The hillside leading up to the high pastures was covered with wild flowers still vibrant from the wet spring weather. The vivid purples and blues of the lupine and larkspur were interspersed with the white phlox, red skyrocket, and a host of miscellaneous other colors of wild flowers which defied identification. It felt like we were trespassing through someone’s flower garden. At the top of the hill we passed through a gate that opened on to the high pastures, or "flats" as we call them -- mostly open sage brush pastures with scattered large aspen groves. The array of wild flowers continued across the sage and into the setting sun. What few clouds there were had now taken on various shades of red, purple, and pink as the sun dropped below William’s Peak.

Most of the good grazing grass is in the aspen groves, so it was through them that we continued our search for the horses, although our searching was mostly a pleasure walk as we followed the cow paths through the aspen trees and past one of several stock ponds where a large group of cattle had settled in for the night. It is in the shade of the aspen trees along the small creeks and drainages that the columbine grow, and June is the month when they bloom. They are clearly the most beautiful of the Colorado wild flowers with their delicate splays of whites and pale blues, and the obvious choice for the state flower. I was tempted to risk the $200 fine for picking one.
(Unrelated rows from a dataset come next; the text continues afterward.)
r2SCAN run on YHf2Ga9 [P4/mmm] finished: shear modulus G = 39 GPa, modulus of elasticity in tension = 103 GPa
r2SCAN run on ordered Hf1.5Zr0.5N [Pm] finished: shear modulus G = 112 GPa, modulus of elasticity in tension = 281 GPa
r2SCAN run on CaCdSSe [P3m1] finished: shear modulus G = 12 GPa, modulus of elasticity in tension = 32 GPa
r2SCAN run on S2Zr5 [C2/c] finished: shear modulus G = 47 GPa, modulus of elasticity in tension = 124 GPa
r2SCAN run on tin disulfide [I-42d] finished: shear modulus G = 8 GPa, modulus of elasticity in tension = 21 GPa
r2SCAN run on ScTe4Y2 [C2/m] finished: shear modulus G = 27 GPa, modulus of elasticity in tension = 67 GPa
r2SCAN+rVV10 run on Sc2Te [Pnma] finished: shear modulus G = 44 GPa, modulus of elasticity in tension = 110 GPa
r2SCAN run on AlCr5V6 [Immm] finished: shear modulus G = 59 GPa, modulus of elasticity in tension = 154 GPa
r2SCAN+rVV10 run on PrS3Sm [Pnma] finished: shear modulus G = 42 GPa, modulus of elasticity in tension = 108 GPa
r2SCAN run on Cu2O11Ta4 [C2/c] finished: shear modulus G = 62 GPa, modulus of elasticity in tension = 170 GPa
r2SCAN+rVV10 run on CaCuFSe [P4/nmm] finished: shear modulus G = 36 GPa, modulus of elasticity in tension = 95 GPa
r2SCAN run on Mo7Tc [Im-3m] finished: shear modulus G = 130 GPa, modulus of elasticity in tension = 338 GPa
r2SCAN+rVV10 run on Ru2SeS3 [R-3] finished: shear modulus G = 122 GPa, modulus of elasticity in tension = 299 GPa
r2SCAN+rVV10 run on Cu2ZrTe3 [C2/m] finished: shear modulus G = 26 GPa, modulus of elasticity in tension = 65 GPa
r2SCAN run on AgBiSr [P63/mmc] finished: shear modulus G = 25 GPa, modulus of elasticity in tension = 63 GPa
r2SCAN run on L12 Fe3Ga finished: shear modulus G = 60 GPa, modulus of elasticity in tension = 161 GPa
r2SCAN+rVV10 run on Bi2Cs3LaO6 [P-3m1] finished: shear modulus G = 20 GPa, modulus of elasticity in tension = 50 GPa
r2SCAN+rVV10 run on Ruddlesden-Popper Sr2TiO4 [I4/mmm] finished: shear modulus G = 84 GPa, modulus of elasticity in tension = 212 GPa
r2SCAN run on CaPd2Si [Pnma] finished: shear modulus G = 42 GPa, modulus of elasticity in tension = 111 GPa
r2SCAN run on Os2Si2Y [I4/mmm] finished: shear modulus G = 92 GPa, modulus of elasticity in tension = 236 GPa
r2SCAN run on LiCa4In3 [Im-3m] finished: shear modulus G = 25 GPa, modulus of elasticity in tension = 60 GPa
r2SCAN run on InNi3 [P63/mmc] finished: shear modulus G = 65 GPa, modulus of elasticity in tension = 173 GPa
r2SCAN run on CsCl-type ruthenium monosilicide [Pm-3m] finished: shear modulus G = 122 GPa, modulus of elasticity in tension = 321 GPa
r2SCAN+rVV10 run on As2Cu3Na [C2/m] finished: shear modulus G = 29 GPa, modulus of elasticity in tension = 78 GPa
r2SCAN run on calcium manganite [Pnma] finished: shear modulus G = 114 GPa, modulus of elasticity in tension = 288 GPa
r2SCAN run on ordered TiSn0.5Si1.5 [C2221] finished: shear modulus G = 91 GPa, modulus of elasticity in tension = 220 GPa
r2SCAN run on LN-type zinc metastannate finished: shear modulus G = 84 GPa, modulus of elasticity in tension = 221 GPa
r2SCAN+rVV10 run on Mg7Au2In [I4/mmm] finished: shear modulus G = 29 GPa, modulus of elasticity in tension = 74 GPa
r2SCAN+rVV10 run on Ca2In2Se5 [P-3m1] finished: shear modulus G = 15 GPa, modulus of elasticity in tension = 39 GPa
r2SCAN run on hexagonal nickel nitride finished: shear modulus G = 79 GPa, modulus of elasticity in tension = 213 GPa
r2SCAN run on As3Si3Ti10 [P-62m] finished: shear modulus G = 74 GPa, modulus of elasticity in tension = 188 GPa
r2SCAN+rVV10 run on Sc2BC2 [I4/mmm] finished: shear modulus G = 79 GPa, modulus of elasticity in tension = 202 GPa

We emerged from the aspen at the western edge of the high flats which provided a grandstand view of the sunset. Looking down we could see several miles of irrigated meadows across the William’s Fork Valley until it rose again and became the snow-covered peaks of the William’s Fork Range. Streaks of setting sunlight emerging from behind the mountains provided a colorful light show on the clouds and on the mountains to our east. We stood there and watched the completion of the sunset before turning around and heading back toward the ranch. Thoughts of finding the horses had been lost -- diverted by the sights and sounds of nature in one of her finer displays of beauty and serenity.

As we neared the ranch a mule deer and two fawns were grazing by the beaver pond, and beyond them one of the brown bears who frequents our garbage dumpsters was returning from her evening meal. We stopped and watched as she lumbered up the hill, disappearing into the woods she calls home. BJ didn’t seem to mind seeing the bear, but neither did she wish to get closer when I urged her forward.
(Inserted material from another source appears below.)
* trigonal In2Ga2Se3Te (P3m1), In_Ga^× (next to 1 In and 3 Se), 32-atom cell: PBE+D3(BJ) mean outward shift of the defect site's first shell of neighbours 0.125 Å, largest shift of a host atom 0.161 Å
* orthorhombic Sc3InAlN5 (scandium indium aluminum nitride) (Imm2): r2SCAN meta-GGA mean electron mass 0.37 electron masses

Back at the barn, the other wranglers were swapping stories about their various adventures in hunting the horses. All but one of the horses had been rounded up. I took note that none of their stories mentioned seeing the sunset, the wild flowers, the deer or the elk. I guess my additional 30 years has given me a different sense of what is significant and of value.

The last horse showed up four days later at a morning breakfast cookout on Saddle Mountain about two miles from the ranch. He had a few cuts and scratches, but I was envious, and wished I could have been out there with him.